Why did you set up a joint venture with Ford to produce diesel engines?
Most European manufacturers were thinking about a new family of small diesel engines. Everyone thinks it's better to cooperate if possible. To reach such an agreement implies not only the willingness to cooperate, but the sharing of similar views about the characteristics of the engine and more or less the same schedule.
It happened that these three conditions fit Ford very well.
Could you do other things with Ford?
Yes, we would be very pleased if we find other possibilities. PSA is a worldwide champion for lasting cooperation. We have been cooperating with Renault for 30 years. We also have a long record with Fiat, with which we share minivan production. However, I don't think Ford could join our minivan platform (after the recent Galaxy/Sharan break with Volkswagen).
What about PSA in other parts of the world?
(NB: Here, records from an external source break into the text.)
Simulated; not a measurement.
{"formula": "Sr2LaPd4Sn3", "space_group": "P-4m2", "property": "plasma frequency and Fermi velocity", "method": {"name": "r²SCAN", "program": "The DFT code and BoltzTraP2 26.3.1", "known_error": "In our tests on 28 metals, its plasma frequencies missed the measured ones by 13% in the median and were mostly too high, most of all in the magnets Fe and FeSn, at 1.7 and 2.6 times the measured."}, "notes": ["BoltzTraP2 interpolated the bands from 216 irreducible k-points. The sums over the Fermi surface are at 300 K, without spin–orbit coupling. The plasma frequency is Drude's, unscreened. All electrons are taken to have one mean free path λ, which isn't calculated. Correlations that make electrons heavier are left out."], "values": {"plasma_frequency_eV": 3.07, "rms_fermi_velocity_1e5_m_per_s": 4.35, "resistivity_times_mean_free_path_1e-16_ohm_m2": 23.9, "lowest_plasma_frequency_eV": 1.67, "highest_plasma_frequency_eV": 3.57, "resistivity_times_mean_free_path_along_best_axis_1e-16_ohm_m2": 17.9, "resistivity_times_mean_free_path_along_worst_axis_1e-16_ohm_m2": 73.7}, "structure": {"cell": {"a": 4.74, "c": 11.083}, "sites": [["Sr", "2g", 0, 0.5, 0.2786], ["La", "1a", 0, 0, 0], ["Pd", "1c", 0.5, 0.5, 0.5], ["Pd", "1d", 0, 0, 0.5], ["Pd", "2g", 0, 0.5, 0.8531], ["Sn", "1b", 0.5, 0.5, 0], ["Sn", "2g", 0, 0.5, 0.6156]], "relaxed_in": "r²SCAN", "starting_structure": "a calculated one from the Alexandria database"}, "ground_state": {"method": "r²SCAN", "program": "dft", "energy_above_hull_meV_per_atom": 55, "magnetic_order": "none"}, "notes_on_the_results": {"notes": ["The plasma frequency is 3.57 eV in the ab plane and 1.67 along c, with a root mean square of 3.07. On their own k-mesh, these sums have 0.47 states per eV and atom at the Fermi level.", "The resistivity times λ is 17.9 × 10⁻¹⁶ Ω m² in the ab plane and 73.7 along c, with a harmonic mean of 23.9."]}, "run_times": {"this_property": ["r²SCAN single point with band energies (10 atoms, 196 k-points, bands at 40 k-points): 33 s on 4 vCPUs (AMD EPYC).", "r²SCAN single point with band energies, 4 runs (10 atoms, 196 k-points): from 16 s (bands at 92 k-points) to 44 s (bands at 320 k-points) on 16 vCPUs (AMD EPYC), summing to 1.9 min.", "BoltzTraP2, band interpolation and Boltzmann transport, 3 runs (10 atoms): from 2 s (6 bands, 40 irreducible k-points) to 4 s (7 bands, 216 irreducible k-points) on 4 vCPUs (AMD EPYC), summing to 8 s.", "Together these used 33 vCPU-minutes."]}}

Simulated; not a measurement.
{"formula": "CsTa(PO4)2", "space_group": "C2/m", "property": "band gap under pressure", "method": {"name": "r²SCAN, from cells of slightly less and more volume with the shape and atoms relaxed, at 0 K", "program": "dft", "known_error": "In our tests of r²SCAN on nine mostly stiff crystals without moments, the gap's dE/d ln V was on average 1.0 eV from the measured one and its dE/dP 7 meV per GPa, though a soft crystal's error per GPa can be many times that."}, "notes": ["The slopes leave out spin–orbit coupling, which can change them.", "The remaining notes are on the crystal's structure and ground state.", "In a wide-gap oxide of Ti, V, Nb, Ta, Mo or W, the gap in r²SCAN is typically 0 to 15% below the measured edge of absorption, by our tests."], "caution": "Some of these results are doubtful; see the notes after them.", "structure": {"cell": {"a": 8.737, "b": 5.246, "c": 8.879, "beta": 93.39}, "sites": [["Cs", "2a", 0, 0, 0], ["Ta", "2c", 0, 0, 0.5], ["P", "4i", 0.3563, 0, 0.6922], ["O", "4i", 0.2113, 0, 0.5813], ["O", "4i", 0.322, 0, 0.8531], ["O", "8j", 0.0486, 0.2636, 0.3521]], "relaxed_in": "r²SCAN", "starting_structure": "a calculated one from the Materials Project"}, "values": {"gap_slope_with_pressure_meV_per_GPa": 43.0, "gap_slope_with_log_volume_eV": -1.07, "least_direct_gap_slope_with_log_volume_eV": -1.58, "hydrostatic_bulk_modulus_GPa": 24.9}, "ground_state": {"method": "r²SCAN", "program": "dft", "energy_above_hull_meV_per_atom": 0, "band_gap_eV": 3.98, "band_gap_with_spin_orbit_eV": 3.9, "magnetic_order": "none"}, "notes_on_the_results": {"notes": ["With 2% less and more volume (steps of 0.02 in ln V), and the shape and atoms relaxed, the pressure changes by +0.52 and −0.48 GPa, which is a bulk modulus of 24.9 GPa. Each 1% of volume changes a by 0.34%, b by 0.03% and c by 0.61%, and the angles too.", "The r²SCAN gap changes by +21 meV when squeezed and by −22 meV when stretched, so dE/d ln V is −1.07 eV and dE/dP is 43.0 meV per GPa.", "The least direct gap changes by +31 meV when squeezed and by −33 meV when stretched, so its dE/d ln V is −1.58 eV and its dE/dP is 63.4 meV per GPa.", "Its elastic constants didn't settle whether the structure is mechanically stable, and these results are for it with its symmetry kept."]}, "run_times": {"this_property": ["r²SCAN relaxation in a fixed cell, 9 runs (12 atoms, 180 k-points): from 9 s (1 step) to 20 s (7 steps) on 16 vCPUs (AMD EPYC), summing to 2.0 min.", "r²SCAN single point with band energies, 3 runs (12 atoms, 50 k-points, bands at 43 k-points): 11 to 12 s each on 4 vCPUs (AMD EPYC), summing to 35 s.", "Together these used 34 vCPU-minutes."]}}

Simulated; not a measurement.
{"formula": "NaSn(C2O4)F·H2O", "space_group": "P-1", "property": "band gap", "method": {"name": "HSE06, without phonons or spin–orbit coupling, but for the values that name the coupling", "program": "dft", "known_error": "In our tests on 31 oxides and halides of Zn, Cd, Ga, In, Ge, Sn or Sb, HSE06's gap was nearly always narrower than the measured one, by 0.55 eV on average."}, "notes": ["The change that spin–orbit coupling makes to the gap is from HSE06 made self-consistent with it.", "Coordinates of k are in the reciprocal axes of the conventional cell."], "caution": "The crystal's structure or ground state is in some doubt; see the notes after the results.", "structure": {"cell": {"a": 5.938, "b": 6.937, "c": 8.147, "alpha": 109.72, "beta": 108.01, "gamma": 97.42}, "sites": [["Na", "2i", 0.0843, 0.2576, 0.4847], ["Sn", "2i", 0.0822, 0.239, 0.9572], ["H", "2i", 0.3021, 0.7051, 0.8094], ["H", "2i", 0.369, 0.683, 0.633], ["C", "2i", 0.3711, 0.7765, 0.3585], ["C", "2i", 0.4756, 0.8154, 0.2168], ["O", "2i", 0.1432, 0.7642, 0.3197], ["O", "2i", 0.2492, 0.6235, 0.675], ["O", "2i", 0.2979, 0.1522, 0.7388], ["O", "2i", 0.322, 0.8082, 0.066], ["O", "2i", 0.4876, 0.2396, 0.5021], ["F", "2i", 0.0336, 0.0846, 0.1766]], "relaxed_in": "r²SCAN+rVV10", "starting_structure": "a measured one from the Crystallography Open Database"}, "values": {"band_gap_eV": 3.91, "gap_type": "indirect", "valence_top_at": "zone-boundary point k = (0.5, 0, 0)", "conduction_bottom_at": "zone-boundary point k = (0, 0, 0.5)", "least_direct_gap_eV": 3.95, "least_direct_gap_at": "zone-boundary point k = (0.5, 0, 0)", "band_gap_with_spin_orbit_eV": 3.91, "least_direct_gap_with_spin_orbit_eV": 3.95}, "ground_state": {"method": "r²SCAN+rVV10", "program": "dft", "energy_above_hull_meV_per_atom": 109, "band_gap_eV": 3.01, "band_gap_with_spin_orbit_eV": 3.01, "magnetic_order": "none"}, "notes_on_the_results": {"notes": ["The remaining notes are on the crystal's structure and ground state.", "Its volume ends 6% smaller than in the measured structure from which it began."]}, "run_times": {"this_property": ["HSE06 single point with band energies, 2 runs (24 atoms): 18 s (12 k-points, bands at 2 k-points) and 44 s (36 k-points, bands at 7 k-points) on 16 vCPUs (AMD EPYC).", "HSE06+SOC single point with band energies (24 atoms, 12 k-points, bands at 2 k-points): 2.2 min on 16 vCPUs (AMD EPYC).", "Together these used 52 vCPU-minutes."]}}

To expand outside Europe is very important to us. We sold 84 percent of our cars in Europe last year, and only 16 percent elsewhere. We have been much criticized for this, but when you look at the present crisis (in the Asia-Pacific region) it might be an advantage more than a disadvantage. But I believe we should increase our sales outside Europe. In the past, there were people at PSA specifically in charge of the non-European business. Today all of us are in charge, and it's a priority for us.
Is Asia still part of your strategy?
We don't have an Asian strategy, but selected targets. China, Malaysia and Iran are our three targets.
Do you have any thoughts about the market in the USA?
Nobody can forget the market in the USA. But considering the necessary investment, the USA is not a priority for us today.
Jean-Martin Folz was interviewed at PSA headquarters in Paris by Automotive News Europe editor Richard Johnson and staff reporter Stephane Farhi.